Return the keys of a phonetized syllable as C-V sequences.

The input string is using the X-SAMPA standard to indicate the phonemes and syllables segmentation.

Example

 >>> phonetized_syllable = "cnil-e.p-a.R-vnil"
 >>> lpc_keys = CuedSpeechKeys("fra-config-file")
 >>> lpc_keys.keys_phonetized(phonetized_syllable)
 >>> "0-t.1-s.3-s"

Example

 >>> phonetized_syllable = "cnil-E.n-i:.hw-E.r\-vnil"
 >>> lpc_keys = CuedSpeechKeys("eng-config-file")
 >>> lpc_keys.keys_phonetized(phonetized_syllable)
 >>> "5-c.4-m.4-c.3-s"

Parameters

phonetized_syllables: (str) String representing the keys segments

Returns

(str)

View Source

def keys_phonetized(self, phonetized_syllables: str) -> str:
    """Return the keys of a phonetized syllable as C-V sequences.
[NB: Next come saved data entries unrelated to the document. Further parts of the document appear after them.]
# ML estimates for possibly hypothetical materials

* Pt3Pd20Ag2Al10Mg5 [P1, no. 1]: ML-DFT (r2SCAN) absorption of a small sphere in water (700 to 1350 nm) 4.66 μm²/μm³
* Ba2Mg4Sb3Al [P-4m2, no. 115]: ML-DFT (r2SCAN) absorption of a small sphere in water (700 to 1350 nm) 8.14 μm²/μm³
* Al9Ir2La [I4_1/amd, no. 141]: ML-DFT (r2SCAN) absorption of a small sphere in water (700 to 1350 nm) 3.96 μm²/μm³
* AgPd2Y2 [Cmmm, no. 65]: ML-DFT (r2SCAN) absorption of a small sphere in water (700 to 1350 nm) 7.42 μm²/μm³
* PdY3Sr [Pmn2_1, no. 31]: ML-r2SCAN+rVV10 absorption of a small sphere in water (700 to 1350 nm) 6.53 μm²/μm³
* Ti30Si32MoW [Cm, no. 8]: ML-DFT (r2SCAN) absorption of a small sphere in water (700 to 1350 nm) 4.87 μm²/μm³
* Sn3Nb4Ba2O13 [P4_2/mmc, no. 131]: ML-r2SCAN+rVV10 absorption of a small sphere in water (700 to 1350 nm) 10.7 μm²/μm³
* NiHf6Sb2 [P-62m, no. 189]: ML-r2SCAN+rVV10 absorption of a small sphere in water (700 to 1350 nm) 4.59 μm²/μm³
* Au5AgNi2Cr15 [P4/mmm, no. 123]: ML-DFT (r2SCAN) absorption of a small sphere in water (700 to 1350 nm) 4.73 μm²/μm³
* Cu2TaZrGe4 [P4mm, no. 99]: ML-DFT (r2SCAN) absorption of a small sphere in water (700 to 1350 nm) 3.17 μm²/μm³
* GaLi2Sb2 [C2/m, no. 12]: ML-DFT (r2SCAN) absorption of a small sphere in water (700 to 1350 nm) 4.13 μm²/μm³
* Cu2Nb3Mn9Ta2Zr4 [P-3m1, no. 164]: ML-DFT (r2SCAN) absorption of a small sphere in water (700 to 1350 nm) 3.86 μm²/μm³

Predictions of a model fitted to DFT for known or invented materials (not first-principles results):

When Ba3Lu2Ge2 (P4/m) is calculated with ML-r²SCAN, the plasma frequency ωp is 1.4 eV.

When MgTa4C5 (I4/m) is calculated with ML-r²SCAN, the direction-averaged coefficient of linear thermal expansion (CLTE) at 300 K is 6 ppm/K.

We ran ML-r2SCAN with HSE06's shift on amorphous Zr78Al22 oxynitride with 12% N (remark: a learned potential made the glass; this method failed a lab check) and found that its estimated optical band gap Eg from the Tauc plot is 4.1 eV.

We ran ML-r²SCAN on ordered Hf0.5Zr0.5B2 (Pmma) and found that its ρ(300 K) is 9 uOhm cm.

When Zn8Ga7BO16 (P1) is calculated with ML-GW (G0W0@HSE06), the estimated Eg is 3.0 eV.

When the (0001) surface of SrNiCuSi (P-3m1) is calculated with ML-r²SCAN, the DFT-r2SCAN NH3 adsorption energy is -1.0 eV.

We ran an ML model of the study of a defect (r2SCAN, against HSE06's band edges) on a Pt dopant on an Ag site in Ag2CuAsO4 (P1) (remark: further charges may be stable) and found that its E_form (mid-gap Fermi level, growth conditions favoring the defect) is 1.6 eV.

We ran ML-PBEsol on Lu3InC (Pm-3m) and found that its modulus of rigidity (G) is 81 GPa.

We ran ML-r²SCAN on the (100) face of TcIrSi3 (Pbcn) (from the bulk band edges) and found that its valence band maximum below the vacuum level is 5.0 eV.

When NaSbO3 (P4/mbm) is calculated with ML-r²SCAN, the ε∞ (r2SCAN) is 3.8.

We ran ML-r²SCAN on the (110) surface of Mn3RhN (Pm-3m) and found that its E_vac − EF is 3.7 eV.

We ran ML-r2SCAN+rVV10 with HSE06 band edges on P-3m1 Sm2O2S(01-11) on C2/c Ba2ZnO3(001) (remark: 4f levels left out) and found that its band offset VBM(Sm2O2S) − VBM(Ba2ZnO3) is 0.7 eV.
Machine-learning estimates for known or invented materials (not calculations)

We ran ML-r2SCAN+rVV10 on a tetragonal Bi2O2Se (103)/perovskite GdGaO3 (100) stack (remark: this method failed a lab check) and found that its separation work is 1.2 J/m².

When an orthorhombic In4Se3 (010)/cubic RuAl (111) stack is calculated with ML-r2SCAN+rVV10 (remark: this method failed a lab check), the separation work is 2.5 J/m².

We ran ML-r2SCAN+rVV10 on a C15 PrMg2 (111)/cubic GaSb (110) stack (remark: this method failed a lab check) and found that its separation work is 1.8 J/m².

We ran ML-r2SCAN+rVV10 on I41/amd Sn(100) on F-43m ZnS(110), fit 3 (remark: this method failed a lab check) and found that its separation work is 0.4 J/m².

We ran ML-r2SCAN+rVV10 on P213 RuSi(100) on Fm-3m RbH(100) (remark: this method failed a lab check) and found that its separation work is 1.3 J/m².

When an orthorhombic OsP2 (001)/cubic KHgF3 (100) stack is calculated with ML-r2SCAN+rVV10 (remark: this method failed a lab check), the separation work is 2.5 J/m².

When a hexagonal ZnO (0001)B/monoclinic HfS3 (001) stack is calculated with ML-r2SCAN+rVV10 (remark: this method failed a lab check), the separation work is 0.5 J/m².

We ran ML-r2SCAN+rVV10 on a cubic CaTe (100)/tetragonal SnF4 (001) stack (remark: this method failed a lab check) and found that its separation work is 0.6 J/m².

When a 1T-PdTe2 (0001)/tetragonal LaCuOS (102) stack, fit 3 is calculated with ML-r2SCAN+rVV10 (remark: this method failed a lab check), the separation work is 0.6 J/m².

We ran ML-r2SCAN+rVV10 on Fm-3m AgBr(110) on P4mm BaTiO3(100) (remark: this method failed a lab check) and found that its separation work is 0.8 J/m².

When a cubic YH2 (110)/hexagonal NbAu2 (10-10) stack is calculated with ML-r2SCAN+rVV10 (remark: this method failed a lab check), the separation work is 2.8 J/m².

When a tetragonal PbClF (001)/hexagonal SrAgP (0001) stack is calculated with ML-r2SCAN+rVV10 (remark: this method failed a lab check), the separation work is 0.5 J/m².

Estimates, from a fitted model

Columns: ML-estimated energy gap [eV]; ML-estimated thermal conductivity κ [W/(m K)]; ML-estimated Debye temperature θ_D [kelvins]
SnF0.2O1.8: 3.98 16.6 490
sodium rubidium iodide (Na0.95Rb0.05I): 5.70 1.24 160
Cd0.14Hg0.86Se: 0.56 0.75 150
calcium barium fluoride (Ca0.2Ba0.8F2): 10.29 2.58 310
HoSbO4: 4.30 5.3 420
Cu1.95Zn1.1Sn0.912Ge0.048Se4: 1.03 3.39 250
Tl3SbTe3: 0.71 0.343 100
neodymium cadmium selenide (Nd2CdSe4): 1.81 1.53 200
AlP0.36Sb0.64: 1.71 17.2 340
AgInGe0.95Si0.05S4: 2.61 0.84 220
Sr2MnGe2Se6O: 2.41 0.87 210
cesium barium vanadium oxide (CsBa2V3O10): 2.88 1.30 260
rubidium rhenium hydride (Rb2ReH9) (space group P-62m): 5.52 1.59 200
Y0.9Gd0.1ZnO3: 4.07 4.20 460
GeNCl: 4.19 9.2 300
sodium zinc phosphide (Na4ZnP2) (space group R-3m): 1.67 2.35 290
iron vanadium oxide (Fe0.05V1.95O3): 0.63 6.0 590
Mg3PdS4: 1.77 3.23 370
BeMn(AsO4)2: 2.51 5.4 430
NaInS0.8Se1.2: 2.54 1.37 250
beryllium cadmium telluride (Be0.99Cd0.01Te): 2.87 36.1 330
sodium calcium cobalt fluoride (NaCaCoF6): 3.37 2.48 380
europium manganese cobalt oxide (EuMn3Co4O12): 1.09 3.94 510
AgTe2S2IO5: 2.64 1.03 180
lithium lanthanum selenide (LiLaSe2): 2.56 1.71 240
indium aluminum telluride (In0.8343Al0.0927Te) (space group Fm-3m): 0.65 1.40 150
AsGePt: 0.71 8.9 340
MnAsSe: 1.26 5.0 240
La0.93Ce0.07P3O9: 7.81 3.14 410
P0.6As0.4O1.87: 5.47 2.78 330
KZnAsSe4: 1.93 1.02 170
Dy3CoGa0.94Fe0.06S7: 1.50 1.40 290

Values estimated by a neural network for known or invented materials (not simulated directly).

ML-DFT-HSE06 gives Pb2AgCuH8 (P-1) a high-frequency dielectric constant of 6.05.
an ML model of a dielectric-dependent hybrid + SOC gives β-AlGaO3/β-Al0.5In0.25Ga1.25O3 on β-Al0.25Ga1.75O3(010) (remark: this method failed a lab check) a CBO (β-Al0.5In0.25Ga1.25O3 − β-AlGaO3) of -0.90 eV.
ML-r2SCAN+U and HSE06 gives ordered Cs1.5K1.5CrF6 (P21, No. 4) a high-frequency dielectric constant of 2.13.
ML-r2SCAN+rVV10 predicts that the (001) surface of Ga3Te2Se (C2/m) has an ionisation energy of 5.33 eV.
ML-DFT-r2SCAN predicts that the (001) surface of Na3CaHP2O8 (P2/m) (from the bulk band edges) has an ionisation energy of 5.73 eV.
ML-DFT-r2SCAN predicts that InAlSi (P-6m2, No. 187) has a heat of formation of 0.20 eV per atom.
ML-DFT-r2SCAN gives the (001) surface of ThMgC (P4/nmm, No. 129) a workfunction of 3.07 eV.
ML-DFT-r2SCAN gives the (20-1) surface of MgInAlSiO6 (P21, No. 4) (from the bulk band edges) an ionisation energy of 7.35 eV.
ML-r2SCAN+rVV10 predicts that ordered RbSr0.4Ca0.6I3 (Pm, No. 6) has an estimated energy band gap of 4.25 eV.
ML-r2SCAN+rVV10 predicts that the Cu(111)–ML MoSe2 interface has a W_ad (unrelaxed) of 0.91 J/m2.
ML-r2SCAN with HSE06 band edges gives Ti on La's site in La2O3 (P-3m1) (in the growth that favours it most) (remark: further charges may be stable) a defect formation energy with E_F halfway between the VBM and CBM of 0.66 eV.
ML-DFT-r2SCAN predicts that amorphous B0.625N0.375:H (36 at.% H, density 2.021 g/cm³) (remark: a learned potential made the glass) has a static dielectric constant ε_0 of 6.18.
ML-r2SCAN+rVV10 predicts that Nb2Ga3Ni6P3 (Imm2) has an estimated energy band gap of 0.00 eV.
ML-r2SCAN+rVV10 gives ZrV2W4Te12 (P-31m, No. 162) an estimated energy band gap of 0.14 eV.
ML-r2SCAN+U gives Cu2CoMn3(PO4)6 (P1, No. 1) an electron effective mass m* of 4.5 m_e.
ML-r2SCAN with HSE06 band edges predicts that a Ge substitutional on N in hexagonal beta-CuSCN (remark: further charges may be stable) has a charge-state transition level (+/0) referenced to the VBM of 0.44 eV.
ML-DFT-r2SCAN gives a RuZr/a-HfO2 stack, with 4.5 O/nm² at the interface (remark: a learned potential made the glass) a W_sep (unrelaxed) of 3.75 J/m2.
ML-r2SCAN+rVV10 predicts that amorphous arsenic-antimony-tellurium (14 at.% As, 20 at.% Sb and 66 at.% Te) (remark: a learned potential made the glass) has a modulus of elasticity of 20.5 GPa.
ML-r2SCAN+rVV10 predicts that amorphous Si29.1Ba8.2O55.2N7.5 (remark: a learned potential made the glass) has a modulus of elasticity of 67 GPa.
ML-DFT-r2SCAN gives HfW3O8 (P3m1, No. 156) (remark: without LO-TO splitting) a highest Γ-point phonon frequency of 834 cm⁻¹.
ML-DFT-r2SCAN predicts that Li10N3Br (P-6m2, No. 187) (remark: without LO-TO splitting) has a highest Γ-point phonon frequency of 715 cm⁻¹.
ML-r2SCAN+rVV10 gives Fddd SrN6(001) on Fd-3m Ge(111) (remark: this method failed a lab check) an interfacial work of separation of 0.70 J/m2.
ML-DFT-HSE06 gives HfC53 (F-43m) a heat of formation of 0.21 eV per atom.
ML-DFT-r2SCAN predicts that V3W(PO4)6 (P1, No. 1) has an electron effective mass m* of 10.3 m_e.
Output of a DFT surrogate for real and hypothetical materials (not calculations)

* MoO7SeZn2 in P21: ML-r2SCAN meta-GGA effective mass (holes) 6.6 m0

Estimates, from a fitted model

For each compound: ML-estimated melting point [K]; ML-estimated shear modulus [GPa]; ML-estimated atomic volume [Å³]; ML-estimated highest phonon frequency [wavenumbers]
Al5Te12Y3 1257 17.7 31.3 338
BaIn2 1182 22.4 33.3 136
La0.3Ce0.7H0.92I2 1108 14.5 30.8 697
CsORb 800 7.0 28.8 271
Ge2Sb 725 32.4 24.1 210
O4Re 423 10.5 15.72 1078
La8Sn5Zn2 1567 29.4 31.0 162
Cl4Li2Mg 799 15.7 19.90 364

At the ML-r²SCAN level, SrAl2P2 (I-43d) shows a K of 64 GPa. At the ML-r2SCAN+U level, Ca₂InTeO₆ (P2₁/c) shows a specific heat at constant volume at 298 K of 0.491 J g⁻¹ K⁻¹. At the ML-r2SCAN+U level, Cs₂TlMoF₆ (Fm3̄m) shows an energy separation to the next conduction band of the same spin of 0.18 eV. At the ML-r2SCAN+rVV10 and r2SCAN level, Ge3S2O (P3m1) shows a highest polar longitudinal optical phonon frequency of 628 cm⁻¹. At the ML-r²SCAN level, W₂CuGa₃ (P6₃/mmc) shows a Young's modulus of 266 GPa. According to ML-r²SCAN, BaCa₆Ge₁₁Au₃ (I4̄m2) has a K of 57 GPa. According to ML-r²SCAN, Ba₂VPdB₆ (P2₁/c) has a K of 99 GPa. At the ML-r2SCAN+U level, ZnMn₄O₈ (R3̄m) shows an E(VB) − E(VB−1) in the spin channel of the valence-band maximum of 0.499 eV. According to ML-r²SCAN, YMg15Sn2PdSe8 (Fd-3m) has a lowest plasmon energy ħω_pl of 14.4 eV. At the ML-r²SCAN level, Mg₂Ag₄Ru (Immm) shows a ħω_p,min of 3.90 eV. According to ML-r2SCAN shifted to the HSE06 gap, RaV4SnGe4O21 (R3m) has a real part of the refractive index at 589 nm with the electric field perpendicular to c of 1.95. According to ML-r²SCAN, Ca2AuSi2 (P4/mbm) has a longitudinal sound velocity vL of 4.90 km/s. At the ML-r²SCAN level, PdBiSn4 (I4/mcm) shows an interband contribution to ε2 at 0.5 eV of 113. At the ML-r²SCAN level, Y₄BiZn₂Ni (R3̄m) shows a reflectance at 650 nm of 47.2 %. At the ML-r2SCAN+rVV10 with HSE06 band edges level, P4/nmm LiOH(001) on Pnma P2O5(100) shows a CBO (LiOH − P₂O₅) of 3.28 eV. At the ML-r²SCAN level, RhGaN₂ (Pna2₁) shows a maximum longitudinal piezoelectric voltage coefficient g33* of 26 mV m/N. According to ML-r2SCAN, against HSE06's band edges, Nᵢ in Y₂SiO₅ (C2/c) has a depth of the deepest CTL from the closest band edge of 2.88 eV. According to ML-r2SCAN+rVV10, Sc₂SiS (Cmcm) has a Poisson ratio (ν) of 0.227. At the ML-r2SCAN+rVV10 level, Os(0001)/V₂C(111) (remark: this method failed a lab check) shows a work of adhesion (limited to the metal's work of cohesion) of 4.45 J/m². According to ML-r2SCAN+rVV10 shifted to the HSE06 gap, K2ZnS2 (P2/m) has an estimated excess of the optical onset over the energy gap of 0.105 eV. At the ML-HSE06 level, Sb₃AsS₄Br₄(110) surface (P1) (from the bulk band edges) shows an E_vac − E_CBM of 4.29 eV. At the ML-r²SCAN level, ScAu₂Al₂Ga₂ (R3̄m) shows a C33 of 164 GPa. According to ML-r²SCAN, Sc₆PtAg (Pm3̄) has a 700–1350 nm absorption cross section per volume of a sphere in water in the small-particle limit of 4.91 μm²/μm³. According to ML-r2SCAN+rVV10, P-3m1 PtS2(0001) on P63/mmc FeS(0001) has a shortest interfacial contact distance of 2.36 Å.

(P,B)Ox-inserted amorphous SiO2/HfO2 (inserted cations: 75% P, 25% B)
functional: ML-r2SCAN
remark: a learned potential made the glass; this method failed a lab check; the HfO2 is largely crystalline
ΔVth: -0.428 V

BaMg2(CO3)2F2 (Cmcm, #63)
functional: ML-r2SCAN
low-frequency dielectric constant: 7.6

film of AlN (11-20) on CaMgC2O6 (10-14)
functional: ML-r2SCAN+rVV10 with HSE06 band edges
valence band offset ΔEv (positive if lower in CaMgC2O6): 1.78 eV

CoCrO3 (R3c, #161)
functional: ML-r2SCAN
low-frequency dielectric constant: 12.9

Pnma MoO3(100) on Fm-3m Ni2Sn(110)
functional: ML-r2SCAN+rVV10
remark: this method failed a lab check
separation work: 0.99 J m⁻²

UNiZn (P-62m)
functional: ML-r2SCAN
ħω_p: 1.91 eV

RuGa2 (001) covered by Zn (0001)
functional: ML-r2SCAN+rVV10
remark: this method failed a lab check
separation work: 2.11 J m⁻²

V (110)/Si-terminated CoSi (111)
functional: ML-r2SCAN+rVV10
remark: this method failed a lab check
ideal work of separation (W_sep): 4.83 J m⁻²

ScTi2 (11-22) (P6/mmm, #191)
functional: ML-r2SCAN+rVV10
γ_surf: 1.91 J m⁻²

HfRh4Zn2Ge (P4/mmm, #123)
functional: ML-r2SCAN
ħω_p: 3.54 eV

BiAsO4 (012) (P2_1/m, #11), from the bulk band edges
functional: ML-HSE06
VBM depth below vacuum: 8.34 eV

CuInS2 (I-42d, #122), copper vacancy diffusion, ion charge: 1, path: the easiest
functional: ML-HSE06 on a learned potential's paths
activation energy for migration: 1.17 eV

YScSiNiRu2 (Imm2, #44)
functional: ML-r2SCAN
bulk modulus B: 156 GPa

Hf6CuSr (P-6m2, #187)
functional: ML-r2SCAN
estimated band gap Eg: 0.00 eV

Ge9Sb54S37 glass
functional: ML-r2SCAN with HSE06's shift
remark: a learned potential made the glass; this method failed a lab check
estimated optical gap E_opt from Tauc extrapolation: 0.52 eV

Ca2MgTiPt2 (C2/m, #12), pair of Mg_Ti and Ti_Mg antisite defects, charge: 0
functional: ML-r2SCAN
close anti-site pair energy: 0.38 eV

Estimates, from a fitted model

For each compound: ML-estimated Debye temperature [kelvin]; ML-estimated T_m [K]
YLaW: 178, 1499
samarium cadmium cobalt oxide Sm2CdCoO6: 360, 1665
chromium trihydride (CrH3): 653, 768
Lu0.66MnSc0.34Si: 368, 1746
dysprosium nickel germanide DyNi2Ge2: 323, 1683
C2CoNd: 457, 1913
SrSn3: 196, 940
VReGe: 373, 1861
europium disilicate (Eu2Si2O7): 429, 1901
yttrium manganese arsenide Y4Mn2As5: 299, 1857
ZrPFe: 468, 2079
CaAsI: 204, 1163
intermetallic Cr2Ga: 530, 1546
nickel molybdenum oxide Ni4Mo5O17 (P-1): 436, 1489
intermetallic MnNiYb: 243, 1194
C2HO: 300, 465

amorphous W72Al19Ta9 oxide by ML-r²SCAN+rVV10 (remark: a learned potential made the glass) -> density 5.21 g/cc
(101)-oriented SnF₄ surface (space group I4₁/a, #88) by ML-DFT (r2SCAN) -> surface energy per unit area 0.34 J m-2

        The input string is using the X-SAMPA standard to indicate the
        phonemes and syllables segmentation.

        :example:
        >>> phonetized_syllable = "cnil-e.p-a.R-vnil"
        >>> lpc_keys = CuedSpeechKeys("fra-config-file")
        >>> lpc_keys.keys_phonetized(phonetized_syllable)
        >>> "0-t.1-s.3-s"

        :example:
        >>> phonetized_syllable = "cnil-E.n-i:.hw-E.r\\-vnil"
        >>> lpc_keys = CuedSpeechKeys("eng-config-file")
        >>> lpc_keys.keys_phonetized(phonetized_syllable)
        >>> "5-c.4-m.4-c.3-s"

        :param phonetized_syllables: (str) String representing the keys segments
        :return: (str)

        """
    key_codes = list()
    for syll in phonetized_syllables.split(separators.syllables):
        try:
            phones = syll.split(separators.phonemes)
            if len(phones) == 2:
                if self.get_class(phones[1]) == 'W':
                    (c1, v1), (c2, v2) = self.syll_to_key(syll)
                    key_codes.append(c1 + separators.phonemes + v1)
                    key_codes.append(c2 + separators.phonemes + v2)
                else:
                    consonant, vowel = self.syll_to_key(syll)
                    key_codes.append(consonant + separators.phonemes + vowel)
            else:
                logging.error(f'Syllables must have two phonemes. Ignored: {syll}')
        except ValueError as e:
            import traceback
            logging.warning(str(e))
            key_codes.append(separators.phonemes)
    return separators.syllables.join(key_codes)

compute_phonmerge_spans

Return the best merge span starting at each index.

The input phonemes list is NEVER modified. A span is defined only if the rules contain a PHONMERGE entry. The "best" span is the longest matching sequence starting at index i.

Parameters

phonemes: (list) Sequence of phonemes (strings).
rules: (CuedSpeechCueingRules) Rules containing PHONMERGE entries.

Returns

(dict) Mapping startindex -> (length, effectiveclass).

View Source

@staticmethod
def compute_phonmerge_spans(phonemes: list, rules: CuedSpeechCueingRules) -> dict:
    """Return the best merge span starting at each index.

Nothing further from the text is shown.